Paul Goble
Staunton, Nov. 29 – When the people of Shiyes rose in opposition to Moscow’s plans to open a new trash dump near that northern settlement, Russians elsewhere took it as their model. But Moscow has failed to see that by using the same strategy it adopted at Shiyes, it not only will face more actions by the population but will likely have to reverse course.
That is the conclusion Tatyana Britskaya, who covers the Russian North for Novaya gazeta, offers not only on the basis of her experiences in Shiyes but in two villages near Veliky Ustryug which is now “’a second Shiyes’” since Moscow is trying to do the same thing in the same way (novayagazeta.ru/articles/2021/12/01/oni-boiatsia-tolko-narodnogo-bunta).
Plans for the new trash dump call for it to cover 65 hectares, six hectares more than the current largest dump in Europe which is located near Moscow, something that will cost billions of rubles to build and operate. But the population has not been consulted, and requests by people for new roads in the region have been rejected by the powers as “too expensive.”
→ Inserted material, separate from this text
HSE06+D3(BJ) gives C22H12N2O2S (space group P-1) (at 4 GPa) a theoretical electronic band gap of 1.12 eV. PBE0 predicts that antimony pentachloride (space group P6$_{3}$/mmc) has a theoretical electronic band gap of 3.91 eV. PBEsol+DMFT predicts that Ru$_{2}$RhCo$_{4}$Ni (space group P4/mmm) has a theoretical electronic band gap of 0.00 eV. HSE06 hybrid DFT gives AlSiO$_{3}$ (space group P-31m) a theoretical electronic band gap of 6.84 eV. r²SCAN+SOC predicts that Zr$_{2}$Te (space group Cmcm) (+3% biaxial strain in (010), no Poisson relaxation) has a theoretical electronic band gap of 0.00 eV. r²SCAN+rVV10 gives Pb$_{2}$SeTe (space group Pmn2$_{1}$) a theoretical electronic band gap of 0.72 eV. As measured, PbSe0.5Te0.5 (alloy, Fm-3m) has a band gap of 0.3 eV (300 K, optical gap). r²SCAN-L gives Sc$_{2}$SbSe (space group R-3m) a theoretical electronic band gap of 0.00 eV. DD-PBE0 gives HfAl$_{2}$F$_{8}$ (space group C2/m) (+2% biaxial strain in (010), no Poisson relaxation) a theoretical electronic band gap of 5.83 eV. revTPSS gives copper germanium telluride (space group Imm2) a theoretical electronic band gap of 0.00 eV. PBEsol+SOC predicts that RuMn$_{2}$Al$_{3}$ (space group P4/mmm) has a theoretical electronic band gap of 0.00 eV. DFT-LDA gives Sr2CaRuO6 (space group I4/m) (-2.4% biaxial strain in the (001) plane) a theoretical electronic band gap of 0.00 eV. HISS predicts that Sn3Be2Se4Te (space group R3m) (on the lattice of Cd3Be2Se4Te) has a theoretical electronic band gap of 0.00 eV. rev-vdW-DF2 predicts that C$_{2}$H$_{2}$N$_{2}$S$_{2}$ (space group Pbca) (at 1.5 gigapascals) has a theoretical electronic band gap of 2.60 eV. HSE06 hybrid DFT gives lead metastannate (space group R-3) (remark: doubtful: it relaxed to a cell whose proportions differ from the given one's by over 8%) a theoretical electronic band gap of 4.50 eV. In the lab, PbSnO3 (Fd-3m) shows a band gap of 2.8 eV (powder, UV-vis diffuse reflectance). HSE06 hybrid DFT gives Ta4MoIr3 (space group I4/mmm) (on the lattice of Zr4MoIr3) a theoretical electronic band gap of 0.00 eV. LDA (VWN) gives Ba$_{2}$CdH$_{6}$ (space group I4/mmm) a theoretical electronic band gap of 1.02 eV. B1WC gives Ba2ZnAsBi (space group P21/m) a theoretical electronic band gap of 0.94 eV. evGW0@PBEsol gives BaSrCd$_{4}$O$_{6}$ (space group C2/m) (using the BaSrCa$_{4}$O$_{6}$ cell parameters) a theoretical electronic band gap of 1.64 eV. DFT (PBEsol) predicts that MnCu$_{14}$Al (space group P4/mmm) has a theoretical electronic band gap of 0.00 eV. HSE06 hybrid DFT gives Co$_{3}$PdPt$_{2}$ (space group Amm2) (using the Co$_{3}$PdNi$_{2}$ cell parameters) a theoretical electronic band gap of 0.00 eV. HSE06 hybrid DFT gives CsAlTe$_{2}$ (space group Immm) (at 8 gigapascals) a theoretical electronic band gap of 1.74 eV. mTASK gives Rb$_{2}$LaSbTe$_{3}$S (space group Pm) a theoretical electronic band gap of 2.16 eV. HSE06 hybrid DFT predicts that Hf3InP (space group Cmcm) (+2.4% uniaxial strain along [010], other dimensions held) has a theoretical electronic band gap of 0.00 eV. HSE06 hybrid DFT predicts that TlCuSe (space group P6$_{3}$/mmc) (using the KCuSe cell parameters) has a theoretical electronic band gap of 0.56 eV. Measurements on TlCuSe (P4/nmm) find a band gap of 0.56 eV (polycrystal, doped, Arrhenius fit of Hall carrier density).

But if the authorities in Moscow and locally have learned nothing and forgotten nothing from Shiyes, the people in the North have learned a great deal and forgotten nothing about how the Shiyes protesters won out. The only things the authorities fear, they know, are scandals and mass protests. And so in yet another place, the people are going to give them both.
And the powers that be by their heavy-handed use of repression will only ensure that the number of scandals and the size of the protests with all the attention they will get will be larger than it was at Shiyes, exactly the opposite outcome that the authorities hope for but an example of how protests build on protests when those in charge don’t know how to act.